Many laptops also include an internal MiniPCI slot, but as with the CPU, the internal slot is restricted in the range of cards that can be installed. The widespread adoption of USB mitigates I/O connectivity to a great degree, although the user must carry the USB peripheral as a separate item.
NVidia and ATI have proposed a standardized interface for laptop GPU upgrades (such as an MXM), but again, choices are limited compared to the desktop PCIe/AGP aftermarket.
Performance
For a given price range (and manufacturing base), laptop computational power has traditionally trailed that of desktops. By virtue of their usage goals, laptops prioritize energy-efficiency and bulk over absolute performance. Desktop computers and their modular components are built to fit much larger standard enclosures, along with the expectation of (AC) wall-power. As such, energy-efficiency and portability for desktops are secondary design goals compared to absolute performance.

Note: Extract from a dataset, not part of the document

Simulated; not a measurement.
{"formula": "Ac2SnI2", "space_group": "R-3m", "property": "orbital make-up of the electronic states", "method": {"name": "r²SCAN+rVV10, with Löwdin's projections of the states", "program": "our DFT code", "known_error": "In our tests on 61 crystals, our DFT code and VASP agreed within 0.05 eV on a centre and 1 point on a share nine times in ten, but another choice of orbitals often changes a share by 10 to 60% of itself, and typically moves a centre by 0.1 eV, or by 0.3 for an early metal's d and 0.7 for a metal's p."}, "notes": ["Our DFT code projects the states on free atoms' orbitals, made orthogonal by Löwdin's method, and our own script averages over energy, so counts and shares are approximate.", "A shell's centre is the mean energy of the middle 80% of its filled states, over all its element's atoms, and its marks are the means around their 10% and 90% points. Its count includes its share of the bonds, so a formally empty shell has one too.", "Energies are from the valence-band top, and states are counted down to −12 eV, or −17 for Ac 6d, Sn 5s, Sn 5p and I 5p. A shell may have gaps between its marks, so its centre is a mean and needn't be a level. Weight in a distant band can pull a mark far out, and the centre too.", "The shares of the highest filled and the lowest empty state are means over any states that are degenerate with them. Those within 0.3 eV can differ, since a flatter band nearby can outweigh that state.", "The rest of the states lies in shells that aren't named, such as most elements' outer s, or in no orbital, as between the atoms. Most metals' empty p shells aren't projected on, so their neighbours' counts and shares take in part of that weight.", "The d shell of Ac is wide enough to take in part of the neighbours' states, so its weight in the filled states can be too high.", "The f shell of Ac is empty in the free atom, so its count is mixed in from other states, and its weight in the filled states depends much on the projection.", "r²SCAN puts the empty f levels of Ac too low, so their share of the lowest empty states can be too high.", "These states are calculated without spin–orbit coupling, which would split I 5p and Sn 5p.", "The remaining notes are on the crystal's structure and ground state.", "With spin–orbit coupling a gap in r²SCAN+rVV10 is usually too narrow, so it needn't be nearer the real one than the gap without."], "caution": "The crystal's structure or ground state is in some doubt; see the notes after the results.", "values": {"filled_shells": {"Ac 6d": {"electrons_per_atom": 1.9, "centre_eV": null, "lower_mark_eV": null, "upper_mark_eV": -0.2}, "Ac 5f": {"electrons_per_atom": 0.3, "centre_eV": -2.09, "lower_mark_eV": -5.1, "upper_mark_eV": -0.2}, "Sn 5s": {"electrons_per_atom": 1.3, "centre_eV": -6.18, "lower_mark_eV": -7.0, "upper_mark_eV": -5.4}, "Sn 5p": {"electrons_per_atom": 3.2, "centre_eV": -0.69, "lower_mark_eV": -4.1, "upper_mark_eV": -0.2}, "I 5p": {"electrons_per_atom": 5.2, "centre_eV": -3.48, "lower_mark_eV": -4.1, "upper_mark_eV": -2.9}}, "shares_within_0.3_eV_of_the_valence_band_top_percent": {"Sn 5p": 47, "Ac 6d": 40, "Ac 5f": 7, "I 5p": 3, "the rest": 2}, "shares_within_0.3_eV_of_the_conduction_band_bottom_percent": {"Ac 6d": 87, "I 5p": 5, "Ac 5f": 3, "Sn 5p": 3, "the rest": 3}, "shares_of_the_highest_filled_state_percent": {"Sn 5p": 45, "Ac 6d": 36, "Ac 5f": 11, "I 5p": 8, "the rest": 1}, "shares_of_the_lowest_empty_state_percent": {"Ac 6d": 92, "I 5p": 4, "Ac 5f": 1, "the rest": 3}}, "structure": {"cell": {"a": 4.814, "c": 32.911}, "sites": [["Ac", "6c", 0, 0, 0.3891], ["Sn", "3a", 0, 0, 0], ["I", "6c", 0, 0, 0.2162]], "relaxed_in": "r²SCAN+rVV10", "starting_structure": "a calculated one from the Open Quantum Materials Database"}, "ground_state": {"method": "r²SCAN+rVV10", "program": "our DFT code", "energy_above_hull_meV_per_atom": 0, "magnetic_order": "none"}, "notes_on_the_results": {"notes": ["Part of Ac 6d lies far down, among the s bands, which pull its lower mark down to −8.5 eV, and can pull its centre too, which comes out at −2.28 eV, so neither is given as a value.", "The remaining notes are on the crystal's structure and ground state.", "At its size, the gap in r²SCAN+rVV10 is typically 20 to 40% too narrow, by our tests, and can be under half the real one."]}, "run_times": {"this_property": ["Our DFT code, r²SCAN+rVV10 single point with density of states (5 atoms, 7×7×7 k-mesh, 14×14×14 k-mesh for the density of states): 41 s on 16 vCPUs (Intel Xeon)."]}}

For typical home (personal-use) applications, where the computer spends the majority of its time sitting idle for the next user-input, laptops of the thin-client type or larger, are generally fast enough to achieve transparency. 3D-gaming, multimedia (video) encoding and playback, and analysis-packages (database, math, engineering, financial, etc.) are areas where desktops still offer the casual user a compelling advantage.